Downing Street would not confirm Johnson’s likely trip to Riyadh, but sources have said he wants to appeal to the Gulf state to increase its oil output to replace supplies from Russia.
MPs registered their deep concern after Saudi Arabia’s execution of 81 men on Saturday. Crispin Blunt, a backbench Conservative MP, secured an urgent question in the House of Commons, saying it represented “a new low for human rights and criminal justice in the kingdom, only a week after the crown prince had promised to modernise its justice system”.
Julian Lewis, the Tory chair of the Commons intelligence and security committee, called on the government to make sure that in seeking to replace energy from Russia with oil from Saudi Arabia it did not create a “dependency on another unreliable and sometimes hostile regime”.
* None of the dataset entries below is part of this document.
Calculated properties

Crystal  Symmetry  Theory  Density of states within about 0.2 eV of the Fermi level [states/eV per atom]
CaYIr2  P4/mmm  LDA  0.508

[r2SCAN] monoclinic Sc3TaNb2C6 (C2/m, no. 12): per-atom electron population of the occupied Sc(3d) states = 1.8, per-atom electron population of the occupied Ta(5d) states = 3.6, per-atom electron population of the occupied Nb(4d) states = 3.8, per-atom electron population of the occupied C(2p) states = 3.3, normalized first moment of the occupied C 2p projected density of states about E_F = -2.82 eV
[r2SCAN] pyrite-type RhO2: V/N = 9.5 Å³ per atom
[r2SCAN] hexagonal MnCrN2 (P63/mmc, no. 194): formation energy = -0.49 eV per atom
[r2SCAN] tetragonal YNb2Co2 (I4/mmm, no. 139): lightness in the CIE L*a*b* color space = 77, CIE a* = -2, colour coordinate b* = -5, CIE 1976 a,b chroma = 5
[HSE06] monoclinic Pb(VO)2(PO4)2 (P21/c, no. 14): largest absolute integrated magnetization in any V atomic sphere = 0.72 μB
[r2SCAN+rVV10] triclinic HoPSe4 (P-1, no. 2): m*_e (∥ layers) = 0.57 m0, electron DOS mass m_de = 1.3 m0, CB effective density of states at room temperature = 3.5e+19 cm^-3, energy separation between the two lowest conduction bands = 0.59 eV, m_h* = 1.5 m0, m_h* (∥ layers) = 1.4 m0
[r2SCAN] monoclinic Sc8Ni2Rh (C2/m, no. 12) (remark: metallic, and in good metals electrons carry most of the heat): K/μ = 2.66, v_l = 5.29 km s⁻¹, transverse elastic wave velocity v_t = 2.65 km s⁻¹, Debye velocity = 2.97 km s⁻¹, T_Debye = 327 K, minimum lattice contribution to the thermal conductivity = 0.81 W m-1 K-1
[r2SCAN with spin–orbit coupling] O3-type NaCrS2: magnetic anisotropy energy density = -0.090 MJ/m³, anisotropy energy E_ani = -0.040 meV per magnetic atom, spin magnetization μ₀M = 0.49 T
[r2SCAN] rhombohedral LaCu2Zn (R-3m, no. 166): R(450 nm) = 50 %, R(550 nm) = 54 %, R(633 nm) = 64 %, R(650 nm) = 65 %
[r2SCAN] tetragonal NbV2Rh (P42/mmc, no. 131): per-atom electron population of the occupied Nb(4d) states = 4.3, normalized first moment of the occupied Nb 4d projected density of states about E_F = -2.56 eV, per-atom electron population of the occupied V(3d) states = 3.9, normalized first moment of the occupied V 3d projected density of states about E_F = -1.70 eV, per-atom electron population of the occupied Rh(4d) states = 8.1, normalized first moment of the occupied Rh 4d projected density of states about E_F = -3.57 eV
[r2SCAN+rVV10] orthorhombic TlCdBr3 (Pnma, no. 62): b-axis hole effective mass = 0.71 m0, m*_h,a = 1.1 m0, m_h* along c = 3.7 m0
[r2SCAN] monoclinic Pm2MgTiO6 (P21/c, no. 14): electron effective mass along [010] = 1.7 m0, electron effective mass in a direction tilted 8 degrees from the c axis = 4.0 m0, m_e* (8° from a*) = 7.9 m0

Johnson’s official spokesperson said: “The UK is firmly opposed to the death penalty in all circumstances, in every country, as a matter of principle, and we routinely raise human rights issues with other countries including Saudi Arabia and will be raising Saturday’s executions with the government in Riyadh.”
There are also human rights concerns over Saudi Arabia’s role in the war in Yemen, after years of leading a coalition against Iran-backed rebels. More than a dozen UN agencies and international aid groups said on Monday that 161,000 people in the war-torn country were likely to experience famine over the second half of the year –– a fivefold increase.